Night Of Royalty

By Andrew Gilhooley / 411

Burritos and boogie-woogie are both on the menu at Don Quixote’s in Felton this Thursday.  As you may already know, the popular Mexican restaurant is now using its large hall as the new home of the International Music Series, formerly at Henfling’s FireHouse Tavern in Ben Lomond.  With a new, larger venue, the organizers are looking forward to continuing their tradition of high quality music as well as the possibility of attracting bigger names to the area.  Thursday’s guests are the Queens of Boogie-Woogie, four veteran musicians led by ace pianist and vocalist Wendy DeWitt. 
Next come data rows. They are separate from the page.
Neural-network predictions for known or invented materials (not first-principles results):

amorphous In58Si21Hf15Ge6 oxide by ML-r2SCAN (remark: a learned potential made the glass) -> dielectric constant κ (static) 13
Li3Mg2Bi in R-3m, (01-15) surface by ML-r2SCAN+rVV10 -> work function Φ 3.4 eV
amorphous P2O5–ZnO–SnO2 (25.8 mol% P2O5, 44 mol% ZnO, 30.2 mol% SnO2) by ML-r2SCAN (remark: a learned potential made the glass) -> dielectric constant κ (static) 9
Ti3Ru/SiO2 interface by ML-r2SCAN (remark: a learned potential made the glass) -> unrelaxed work of separation 3.0 J/m2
Estimates from a network trained on simulations for possibly hypothetical materials (not first-principles results)

ML-r²SCAN+rVV10 gives Al3Cd2HgTe8 in Cc a mh* of 1.33 m0. ML-r²SCAN predicts that Na₄InIr₃S₈ in R-3m has a mh* of 1.40 m0. ML-r²SCAN gives Sr₉Re₄Se₆I₆O₃₂ in C2/c a mh* of 10.1 m0. ML-r²SCAN predicts that SrCa₂O₃ in Immm has a mh* of 1.32 m0. ML-r²SCAN gives sodium tetrasulfide in Pa-3 a mh* of 5.0 m0. ML-r²SCAN gives RbCs₂Ag₃P₂ in R-3m a mh* of 1.01 m0. ML-r²SCAN+rVV10 gives FrLi₂P in Pmmn a mh* of 0.64 m0. ML-HSE06 with spin-orbit coupling where it matters, averaged at 300 K, over all directions predicts that Cu₅ScS₄ in Immm has a HSE06 mean hole effective mass mh* of 0.53 m0. ML-r²SCAN gives osmium sesquisilicide in P-4c2 a mh* of 0.50 m0. ML-r²SCAN+rVV10 gives K₂CeBiSe₄ in P3m1 a mh* of 27.8 m0. ML-r²SCAN+U+rVV10 gives GeV₂I₆ in C2/m a mh* of 2.60 m0. ML-r²SCAN predicts that ZnGaPS in Pmn2₁ has a mh* of 0.51 m0. ML-r²SCAN gives Rb2SiAs2 in Ibam a mh* of 0.94 m0. ML-r²SCAN+rVV10 predicts that MnGaF5 in C2/c has a mh* of 10.7 m0. ML-r²SCAN+U predicts that HgGeF₄ in C2/c has a mh* of 1.40 m0. ML-r²SCAN gives Ba₃Sr₃Bi₂Cl₆O₆ in P-1 a mh* of 10.6 m0.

| crystal | symmetry | theory | result |
|---|---|---|---|
| Sr3Sc5TiAl6Cu15 | Pm | ML-DFT (r2SCAN) | T_Debye 354 K |
| Ag3AsS4 (silver thioarsenate) | #31 | ML-DFT (r2SCAN) | ρ 4.83 g cm⁻³ |
| PdHfS4 | #12 | ML-r2SCAN+rVV10 | E-modulus 59 GPa |
| Se8H26Br6O4S4Te | P-1 | ML-r2SCAN with spin–orbit coupling | CB spin splitting 0.0 meV |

Values estimated by a neural network for real and hypothetical materials.

With ML-r2SCAN, we obtain for a (100)-oriented CsLiSnS$_3$ surface (P222$_1$) an ionization potential of 5.09 eV.
Calculations on a (110)-oriented AgCdIn$_2$Ta$_3$O$_{12}$ surface (C2/c) with ML-r2SCAN yield an ionization potential of 6.04 eV.
With ML-r2SCAN, we obtain for a (01$\bar{1}$3)-oriented ScIn$_2$N$_3$ surface (P$\bar{3}$m1) an ionization potential of 4.55 eV.
Calculations on a (01$\bar{1}$5)-oriented Sr$_3$Sb$_2$O$_8$ surface (R$\bar{3}$m) with ML-r2SCAN yield an ionization potential of 6.55 eV.
Calculations on the (001) surface of ZnBe5N4 (Pmmn) with ML-r2SCAN yield an ionization potential of 3.88 eV.
With ML-r2SCAN, we obtain for a (001)-oriented AgIn$_2$Br$_3$ surface (Pnma) an ionization potential of 5.38 eV.
Calculations on a (102)-oriented K$_2$HgRuO$_4$ surface (P4/mmm) with ML-r2SCAN yield an ionization potential of 3.56 eV.
With ML-r2SCAN+rVV10, we obtain for a (10$\bar{1}$4)-oriented potassium tantalate surface (R$\bar{3}$c) an ionization potential of 6.08 eV.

Boogie-woogie is the only form of music derived from the blues that has remained unique to the piano.  It became popular between 1920 and 1945 in the poor, black neighborhoods of Chicago, Detroit and other big cities.  Parties would be held by a resident of one of the tenements as a means of raising money to pay his rent.  For a modest donation, neighbors could enjoy some food and hear music played by a pianist, often a traveling blues musician.  This type of party, known as a “Parlor Social” or a “Boogie” was a means of neighbors helping each other out during hard times, and the style of piano playing, with its strong rhythmic sense and rough-and-ready feel, took its name from these social events.  Today, boogie-woogie is recognized as an important part of the blues and jazz traditions.
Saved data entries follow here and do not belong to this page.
amorphous Hf51Mo31W18 oxide; ML-r2SCAN+rVV10 (remark: a learned potential made the glass); ρ 6.76 g/cc
amorphous cobalt-nickel-tantalum-yttrium (41 at.% Co, 27 at.% Ni, 23 at.% Ta and 9 at.% Y); ML-r²SCAN (remark: a learned potential made the glass); ρ 10.75 g/cc
amorphous Ca17.4Al16.1Si11.2O38.2N17.1; ML-r2SCAN+rVV10 (remark: a learned potential made the glass); ρ 2.95 g/cc
amorphous In37Sn31Ga18Mg14 oxide; ML-r2SCAN+rVV10 (remark: a learned potential made the glass); ρ 6.17 g/cc
amorphous Nb71Si29; ML-r²SCAN (remark: a learned potential made the glass); ρ 7.22 g/cc
amorphous gallium-germanium-arsenic-selenium (15 at.% Ga, 34 at.% Ge, 20 at.% As and 31 at.% Se); ML-r2SCAN+rVV10 (remark: a learned potential made the glass); ρ 4.95 g/cc
amorphous (La0.66Y0.34)2O3; ML-r2SCAN+rVV10 (remark: a learned potential made the glass); ρ 5.84 g/cc
amorphous Si57La43 oxynitride with 69% N; ML-r2SCAN+rVV10 (remark: a learned potential made the glass); ρ 4.80 g/cc
amorphous Ta83W8Mo9; ML-r²SCAN (remark: a learned potential made the glass); ρ 15.57 g/cc
amorphous cobalt-silicon-boron-phosphorus (60 at.% Co, 19 at.% Si, 10 at.% B and 11 at.% P); ML-r²SCAN (remark: a learned potential made the glass); ρ 7.20 g/cc
amorphous iron-zirconium-boron-phosphorus (65 at.% Fe, 4 at.% Zr, 10 at.% B and 21 at.% P); ML-r²SCAN (remark: a learned potential made the glass); ρ 6.82 g/cc
amorphous Al26.8B20.2O18N35; ML-r2SCAN+rVV10 (remark: a learned potential made the glass); ρ 2.78 g/cc
amorphous silicon lanthanum aluminum oxynitride (La/(Si+La+Al) = 0.13, Al/(Si+La+Al) = 0.11, N/(N+O) = 0.13); ML-r2SCAN+rVV10 (remark: a learned potential made the glass); ρ 3.08 g/cc
amorphous nickel-boron-nitrogen (45 at.% Ni, 37 at.% B and 18 at.% N); ML-r²SCAN (remark: a learned potential made the glass); ρ 6.25 g/cc
amorphous Ti80Hf20 oxynitride with 72% N; ML-r2SCAN+rVV10 (remark: a learned potential made the glass); ρ 5.54 g/cc
amorphous Al16Ti13.4La7.8O62.7; ML-r2SCAN+rVV10 (remark: a learned potential made the glass); ρ 4.28 g/cc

Output of a DFT surrogate for real and hypothetical materials (not first-principles results):

- HfGaN (space group Pm, no. 6): ML-hybrid DFT (HSE06) estimated E$_{gap}$ 0.0 eV
- R3m GeTe(11-20) on Pnnm RuSb2(110): ML-r²SCAN+rVV10 with HSE06 band edges VBM of the film relative to the substrate 0.5 eV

Founder of the Queens of Boogie-Woogie, Wendy, DeWitt, has lived in the Bay Area since 1984.  She has played with many of the best-known names in blues music including Charlie Musselwhite and the legendary “Queen of the Boogie,” Hadda Brooks.  Among her many achievements, Brooks was the first black woman to have her own weekly TV show during the 1950s.  It was at one of her last shows before her death at age 86 that Brooks dubbed DeWitt the “Queen of Boogie-Woogie.”  Since 2000, DeWitt has organized an annual “Queens of Boogie-Woogie” concert series to honor the contribution of women such as Brooks to blues and jazz music.

Three other Queens will be sharing the stage with DeWitt on Thursday.  Carol Fran is from Lafayette, LA, and has performed all over the world for the past 50-plus years.  Her professional career began at age 14 when bandleader Don Conway heard her singing “Stardust” and asked her to sing with his band.  She soon moved on to playing in New Orleans and further afield.  Soon she was sharing the stage with Gladys Knight and the Pips, the Ronettes and Clarence “Gatemouth” Brown.

Annieville Blues hails from Seattle, WA, and is a graduate of the prestigious Cornish Institute of Arts.  She performs in major clubs, festivals and benefits throughout the U.S. and Europe and is also a respected teacher of piano, leading workshops on Blues and Boogie Woogie styles. Her aim is to inspire young students to become blues and jazz musicians through her jam sessions and private teachings.

Virginia Tichenor is the daughter of Trebor Tichenor, the noted ragtime scholar, pianist, collector and founder of  the St. Louis Ragtimers.  She grew up with legends like Eubie Blake, Max Morath and Butch Thompson chatting in her own living room. Tichenor studied music at the St. Louis Community Association for the Arts and took advanced training from concert pianist, John Phillips.